Authored by Tony Feng

Created on Jan 31st, 2022

Last Modified on Feb 2nd, 2022

Intro

This sereis of posts contains a summary of materials and readings from the course CSCI 1430 Computer Vision that I’ve taken @ Brown University. This course covers the topics of fundamentals of image formation, camera imaging geometry, feature detection and matching, stereo, motion estimation and tracking, image classification, scene understanding, and deep learning with neural networks. I posted these “Notes” (what I’ve learnt) for study and review only.

Filtering

Def

An operation that modifies a (measured) signal, which includes:

• removing undesirable components
• transforming signal in a desirable way
• extract specific components of a signal.

We are interested in measured or discrete signals because that is what we get from hardware such as sensors.

1D Filtering: Moving Average

We have a signal $S \in \mathcal{R}^{m \times 1}$, where $m$ is the number of samples we take of the signal, and each sample is a single scalar value. The moving average $h[n]$ at the point $n$ is the average value of the signal over the $k$ most recent samples, which can be represented as:

$$h[n]=\frac{1}{k} \sum_{i=n-k+1}^{n} S[i]$$

or $$h[n]=\frac{1}{k} {I}^{T} S[n-k+1: n]$$

, where $I$ is and identity vector.

2D Filtering

For images, we’re interested in filtering along two spatial axes ($x$ and $y$) rather than a single one.

$$h[m, n]=\sum_{k, l} f[k, l] S[m+k, n+l]$$

The equation says that the filtered value at a location $(m,n)$ is the sum over products of the filtering function $f$ and the image $S$ in a local neighborhood. The size of the window is determined by $k$ and $l$.

Image Filtering

Box Filter/Mean Filter

The box filter blurs the image because for each pixel, the values of its neighbors is averaged with it, and preserve mean image intensity.

Gaussian Filter

The filter function is constructed by sampling the gaussian function at uniform intervals. It’s a linear filter.

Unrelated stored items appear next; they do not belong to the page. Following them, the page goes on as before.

Relaxed structures: CdZn7O8

In CdZn7O8, one Zn atom in 14 (site 1 of 4) was replaced by Al, Ni or In. All runs used one cell of 32 atoms, in which the atoms and the lattice relaxed.

CdZn7O8 (Amm2), relaxed in r2SCAN:
{"group": "Amm2", "cell": {"a": 6.597, "b": 7.791, "c": 7.989}, "sites": [["Cd", "2b", 0.5, 0, 0.3148], ["O", "4c", 0.2291, 0, 0.1708], ["O", "4c", 0.2473, 0, 0.8154], ["O", "4d", 0, 0.1796, 0.4975], ["O", "4e", 0.5, 0.1941, 0.5211], ["Zn", "2a", 0, 0, 0.319], ["Zn", "2a", 0, 0, 0.6801], ["Zn", "2b", 0.5, 0, 0.6884], ["Zn", "8f", 0.2448, 0.1816, 0.997]]}

CdZn7O8 (Amm2), relaxed in PBEsol:
{"group": "Amm2", "cell": {"a": 6.573, "b": 7.796, "c": 7.99}, "sites": [["Cd", "2b", 0.5, 0, 0.3151], ["O", "4c", 0.2296, 0, 0.1703], ["O", "4c", 0.2473, 0, 0.8161], ["O", "4d", 0, 0.1789, 0.4976], ["O", "4e", 0.5, 0.193, 0.5206], ["Zn", "2a", 0, 0, 0.3189], ["Zn", "2a", 0, 0, 0.6803], ["Zn", "2b", 0.5, 0, 0.6884], ["Zn", "8f", 0.245, 0.1818, 0.997]]}

CdZn7O8 (Amm2), relaxed in r2SCAN+rVV10:
{"group": "Amm2", "cell": {"a": 6.602, "b": 7.743, "c": 7.948}, "sites": [["Cd", "2b", 0.5, 0, 0.314], ["O", "4c", 0.229, 0, 0.1712], ["O", "4c", 0.2473, 0, 0.8149], ["O", "4d", 0, 0.1801, 0.4977], ["O", "4e", 0.5, 0.1947, 0.5214], ["Zn", "2a", 0, 0, 0.3187], ["Zn", "2a", 0, 0, 0.6807], ["Zn", "2b", 0.5, 0, 0.6889], ["Zn", "8f", 0.2449, 0.1822, 0.9968]]}

Al substituting for Zn (site 1 of 4) in CdZn7O8 (Amm2), 1 in 14, relaxed in r2SCAN:
32
Lattice="0.0017 7.7594 -0.0507 -0.0041 0.0521 -8.0275 -6.5713 3.8522 3.985" pbc="T T T"
O -1.501 7.96 -6.793
Zn -0.006 3.923 -6.597
Zn -0.008 0.05 -5.465
O -1.629 3.9 -5.522
Cd -3.272 7.747 -5.534
Zn -1.622 2.504 -4.058
Zn -4.973 5.303 -4.078
Zn -1.606 5.309 -4.064
Zn -4.956 10.236 -4.13
O -0.007 1.426 -4.031
O -3.299 6.279 -3.859
O -3.282 9.276 -3.896
O -5.098 3.895 -2.692
O -1.512 3.912 -2.665
Zn -3.296 7.803 -2.548
Cd -3.313 3.894 -1.529
Zn -0.007 3.874 -1.487
O -4.954 7.757 -1.528
O -1.621 7.925 -1.445
O -0.152 2.385 -0.06
Zn -1.603 6.327 -0.057
Zn -4.963 6.356 -0.065
Zn -4.945 9.173 -0.074
O -6.563 10.263 -0.103
Al -1.606 1.355 -0.026
O -0.005 5.241 -0.038
O -3.126 2.277 0.105
O -3.276 5.378 0.154
O -5.055 7.775 1.329
Zn -6.566 3.901 1.407
Zn -3.272 3.864 1.476
O -4.941 3.835 2.488

Al substituting for Zn (site 1 of 4) in CdZn7O8 (Amm2), 1 in 14, relaxed in PBEsol:
32
Lattice="0.0015 7.7614 -0.0437 -0.0043 0.0448 -8.0257 -6.553 3.8571 3.9875" pbc="T T T"
O -1.498 7.947 -6.78
Zn -0.007 3.917 -6.592
Zn -0.004 0.047 -5.461
O -1.626 3.897 -5.513
Cd -3.266 7.757 -5.526
Zn -1.617 2.5 -4.055
Zn -4.955 5.304 -4.073
Zn -1.604 5.309 -4.06
Zn -4.943 10.236 -4.117
O -0.007 1.419 -4.028
O -3.289 6.288 -3.862
O -3.273 9.271 -3.891
O -5.078 3.893 -2.688
O -1.511 3.91 -2.664
Zn -3.288 7.802 -2.542
Cd -3.302 3.892 -1.522
Zn -0.007 3.876 -1.483
O -4.941 7.757 -1.518
O -1.618 7.917 -1.439
O -0.143 2.393 -0.055
Zn -1.601 6.327 -0.05
Zn -4.948 6.355 -0.06
Zn -4.934 9.174 -0.068
O -6.545 10.269 -0.09
Al -1.603 1.357 -0.026
O -0.005 5.24 -0.034
O -3.127 2.286 0.108
O -3.268 5.37 0.151
O -5.039 7.773 1.332
Zn -6.545 3.902 1.413
Zn -3.264 3.867 1.48
O -4.926 3.841 2.498

Al substituting for Zn (site 1 of 4) in CdZn7O8 (Amm2), 1 in 14, relaxed in r2SCAN+rVV10:
32
Lattice="0.0026 7.7155 -0.0588 -0.0043 0.0604 -7.989 -6.571 3.8254 3.9616" pbc="T T T"
O -1.501 7.927 -6.764
Zn -0.004 3.91 -6.566
O -1.629 3.878 -5.504
Cd -3.27 7.689 -5.519
Zn -0.01 0.053 -5.44
Zn -4.977 5.28 -4.065
Zn -1.603 5.281 -4.05
Zn -4.952 10.175 -4.127
O -0.006 1.425 -4.009
Zn -1.624 2.486 -4.045
O -3.281 9.224 -3.889
O -3.298 6.235 -3.839
O -5.101 3.874 -2.683
O -1.511 3.89 -2.653
Zn -3.294 7.76 -2.54
Cd -3.316 3.884 -1.533
Zn -0.005 3.852 -1.485
O -4.953 7.716 -1.531
O -1.62 7.879 -1.45
O -0.149 2.373 -0.062
Zn -4.965 6.32 -0.073
Zn -1.601 6.29 -0.068
Zn -4.939 9.131 -0.083
O -6.563 10.2 -0.115
Al -1.607 1.354 -0.027
O -0.005 5.216 -0.04
O -3.127 2.27 0.097
O -3.276 5.357 0.156
O -5.052 7.738 1.318
Zn -6.567 3.876 1.4
Zn -3.273 3.842 1.467
O -4.941 3.808 2.468

Ni substituting for Zn (site 1 of 4) in CdZn7O8 (Amm2), 1 in 14, spin-polarized, relaxed in r2SCAN:
32
Lattice="-0.0019 7.738 -0.0049 0.0061 0.005 -7.9466 -6.657 3.868 3.9757" pbc="T T T"
O -1.517 7.798 -6.611
O -1.642 3.86 -5.457
Cd -3.316 7.755 -5.472
Zn 0.002 0.018 -5.426
Zn -1.626 2.455 -3.997
Zn -4.985 5.271 -3.993
Zn -1.632 5.274 -4.001
O -6.604 6.32 -3.995
O -0.024 6.357 -4.001
Zn -5.033 10.187 -4
O -3.307 6.246 -3.811
O -3.328 9.254 -3.809
O -5.122 3.861 -2.601
O -1.524 3.866 -2.603
Zn -0.004 0.015 -2.527
Zn -6.649 7.724 -2.539
Zn -3.322 7.752 -2.465
Cd -3.323 3.841 -1.472
O -5.008 7.731 -1.478
O -1.645 7.784 -1.457
Ni -1.634 1.463 -0.026
O -6.65 5.272 -0.015
O -0.015 5.26 -0.018
Zn -5.012 6.318 -0.026
Zn -1.629 6.353 -0.028
Zn -5.072 9.14 -0.025
O -3.377 2.328 0.178
O -3.314 5.374 0.167
O -5.136 7.728 1.366
Zn -3.335 3.856 1.501
O -5.009 3.857 2.5
Zn -6.652 7.72 2.535

Ni substituting for Zn (site 1 of 4) in CdZn7O8 (Amm2), 1 in 14, spin-polarized, relaxed in PBEsol:
32
Lattice="-0.0031 7.728 -0.01 0.011 0.0102 -7.9483 -6.6369 3.8615 3.9781" pbc="T T T"
O -1.511 7.812 -6.635
Zn 0.007 3.847 -6.518
O -1.633 3.863 -5.454
Cd -3.298 7.754 -5.475
Zn 0.006 0.028 -5.432
Zn -1.619 2.458 -4.001
Zn -4.96 5.268 -3.992
Zn -1.629 5.278 -4.003
O -0.024 6.364 -4.008
Zn -5.016 10.172 -4.007
O -3.295 6.258 -3.816
O -3.314 9.241 -3.814
O -5.098 3.857 -2.603
O -1.52 3.87 -2.61
Zn 0 0.026 -2.526
Zn -3.31 7.753 -2.464
Cd -3.307 3.815 -1.471
O -4.992 7.721 -1.476
O -1.635 7.794 -1.445
Ni -1.636 1.473 -0.026
O -0.018 5.241 -0.021
O -6.628 5.266 -0.015
Zn -4.987 6.305 -0.03
Zn -1.624 6.343 -0.035
Zn -5.065 9.127 -0.025
O -3.362 2.314 0.182
O -3.298 5.351 0.158
O -5.117 7.713 1.364
Zn -3.324 3.848 1.502
O -4.991 3.849 2.506
Zn -6.633 7.698 2.534
O -6.603 6.29 3.95

Ni substituting for Zn (site 1 of 4) in CdZn7O8 (Amm2), 1 in 14, spin-polarized, relaxed in r2SCAN+rVV10:
32
Lattice="-0.002 7.6829 -0.0067 0.0062 0.0069 -7.9 -6.6681 3.8397 3.9515" pbc="T T T"
O -1.518 7.751 -6.572
Cd -3.321 7.702 -5.451
Zn 0.002 0.02 -5.397
O -1.646 3.831 -5.432
Zn -1.629 2.431 -3.976
Zn -4.989 5.238 -3.973
Zn -1.636 5.242 -3.981
O -6.612 6.268 -3.971
O -0.026 6.309 -3.978
Zn -5.043 10.108 -3.981
O -3.311 6.199 -3.79
O -3.334 9.196 -3.786
O -5.13 3.834 -2.581
O -1.525 3.839 -2.584
Zn -0.004 0.017 -2.506
Zn -6.66 7.668 -2.52
Zn -3.327 7.699 -2.447
Cd -3.328 3.81 -1.471
O -5.016 7.675 -1.477
O -1.648 7.733 -1.454
Ni -1.637 1.466 -0.028
O -6.66 5.241 -0.014
O -0.018 5.227 -0.016
Zn -5.018 6.266 -0.029
Zn -1.632 6.306 -0.032
Zn -5.084 9.08 -0.029
O -3.385 2.302 0.179
O -3.317 5.341 0.168
O -5.146 7.672 1.361
Zn -3.341 3.826 1.496
O -5.017 3.827 2.479
Zn -6.664 7.663 2.517

In substituting for Zn (site 1 of 4) in CdZn7O8 (Amm2), 1 in 14, relaxed in r2SCAN:
32
Lattice="0.0036 7.8859 0.0352 0.0027 -0.0359 -8.0116 -6.6535 3.9579 4.0256" pbc="T T T"
O -1.528 7.83 -6.596
O -1.638 3.883 -5.475
Cd -3.346 7.799 -5.425
Zn -1.635 2.456 -4.003
Zn -4.978 5.324 -4.021
Zn -1.612 5.298 -4.004
O -0.024 6.43 -4.003
O -6.545 6.51 -3.99
Zn -4.989 10.365 -3.965
O -3.296 6.281 -3.775
O -3.318 9.358 -3.807
O -5.153 3.914 -2.631
O -1.523 3.871 -2.596
Zn -3.346 7.829 -2.487
Zn -6.626 7.919 -2.497
Cd -3.354 4.104 -1.495
O -1.636 7.818 -1.474
O -4.99 7.885 -1.431
Zn -6.637 11.812 -1.379
In -1.64 1.488 -0.072
O -6.648 5.34 0.004
Zn -1.623 6.399 0.035
Zn -5.055 6.469 0.03
Zn -5.051 9.319 -0.006
O -3.419 2.512 0.155
O -3.342 5.516 0.232
O -5.118 7.914 1.393
Zn -6.617 11.788 1.466
Zn -3.341 3.999 1.553
O -5.016 3.944 2.554
Zn -6.629 7.982 2.573
O -6.638 9.33 4.038

In substituting for Zn (site 1 of 4) in CdZn7O8 (Amm2), 1 in 14, relaxed in PBEsol:
32
Lattice="0.0035 7.8901 0.0294 0.0029 -0.03 -8.0115 -6.6301 3.9572 4.0228" pbc="T T T"
O -1.525 7.825 -6.6
O -1.632 3.893 -5.471
Cd -3.336 7.822 -5.43
Zn -1.628 2.465 -4.006
Zn -4.956 5.336 -4.023
Zn -1.61 5.313 -4.008
O -0.021 6.443 -4.006
O -6.521 6.523 -3.994
Zn -4.973 10.376 -3.974
O -3.285 6.306 -3.793
O -3.307 9.368 -3.813
O -5.131 3.923 -2.636
O -1.52 3.885 -2.605
Zn -3.335 7.841 -2.494
Zn -6.605 7.928 -2.502
Cd -3.34 4.083 -1.495
O -1.631 7.817 -1.477
Zn -6.615 3.928 -1.416
O -4.973 7.888 -1.432
In -1.633 1.482 -0.064
O -6.626 5.34 0.001
Zn -1.621 6.396 0.024
Zn -5.032 6.466 0.02
Zn -5.036 9.32 -0.009
O -3.41 2.514 0.157
O -3.331 5.502 0.215
O -5.098 7.91 1.384
Zn -6.593 11.799 1.461
Zn -3.328 4.002 1.551
O -4.997 3.947 2.558
Zn -6.607 7.979 2.566
O -6.613 9.327 4.03

In substituting for Zn (site 1 of 4) in CdZn7O8 (Amm2), 1 in 14, relaxed in r2SCAN+rVV10:
32
Lattice="0.003 7.8356 0.0537 0.0035 -0.0547 -7.9609 -6.6598 3.9427 4.0101" pbc="T T T"
O -1.528 7.787 -6.538
O -1.64 3.835 -5.434
Cd -3.345 7.707 -5.38
Zn -1.641 2.411 -3.968
Zn -1.609 5.239 -3.967
Zn -4.991 5.274 -3.991
O -0.031 6.371 -3.963
O -6.545 6.46 -3.946
Zn -4.985 10.274 -3.91
O -3.321 9.272 -3.772
O -3.298 6.203 -3.717
O -1.527 3.814 -2.555
O -5.155 3.868 -2.599
Zn -6.632 7.857 -2.455
Zn -3.35 7.76 -2.449
Cd -3.359 4.135 -1.484
O -1.638 7.768 -1.454
Zn -6.648 3.903 -1.401
O -4.993 7.836 -1.407
In -1.649 1.504 -0.092
O -6.651 5.307 0.018
Zn -5.049 9.277 0.003
O -3.426 2.517 0.145
Zn -5.066 6.432 0.056
Zn -1.619 6.369 0.059
O -3.345 5.509 0.265
O -5.122 7.88 1.408
Zn -6.624 11.704 1.489
Zn -3.344 3.975 1.558
O -5.022 3.917 2.543
Zn -6.632 7.952 2.575
O -6.648 9.289 4.039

Gaussian pdfs have infinite extent. Gaussian filters are discrete finite samplings of the Gaussian pdf. What that means is that the filter can be arbitrarily large, and it will never be zero (to numerical precision).

$$ G_{\sigma}=\frac{1}{2 \pi \sigma^{2}} e^{-\frac{\left(x^{2}+y^{2}\right)}{2 \sigma^{2}}} $$

Unlike box filter, does not result in ‘grid’-like artifacts.

Gaussian Filter Properties:

• Gaussian convolved with Gaussian is another Gaussian
• We can smooth with small-width kernel, repeat, and get same result as larger-width kernel
• Convolving twice with Gaussian kernel of width $\sigma$ is same as convolving once with kernel of width $\sigma \sqrt{2} $
• How big should the Gaussian filter be?
  • Values at edges should be near zero
  • Gaussians have infinite extent
  • Set filter half-width to about $3\sigma$

Sobel Filter

It has “1 2 1” pattern and is often used in edge detection. It works by calculating the gradient of image intensity at each pixel within the image. It’s a high pass filter.

Median Filter

It is a non-linear filter. It operates over a window by selecting the median intensity in the window. Median filtering is sorting.

It’s good at removing noises. If we increase the size of the window, it can maintain strong edges, while other parts become blurred.

Practice with Linear Filters

We can use filter to

• Enhance images
  • Denoise, resize, increase contrast, etc.
• Extract information from images
  • Texture, edges, distinctive points, etc.
• Detect patterns
  • Template matching

Examples

Dealing with Borders

Pixels are undefined outside the border of our image, so to apply the filter near the boundary, we nee to extend the image past its boundary using one of many possible methods.

• Clip filter: any value outside of the image is set to 0
• Copy edge: copy the pixel value of the nearest edge
• Wrap around: copy the values near the opposite edge
• Reflect across edge: treat out-of-bounds regions as ‘mirrors’ that reflect near-surface image pixels in reverse order

Properties of Image Filtering Methods

Correlation and Convolution

2D Correlation

$$h[m, n]=\sum_{k, l} f[k, l] S[m+k, n+l]$$

2D Convolution

$$h[m, n]=\sum_{k, l} f[k, l] S[m-k, n-l]$$

Convolution is the same as correlation with a 180° rotated filter kernel.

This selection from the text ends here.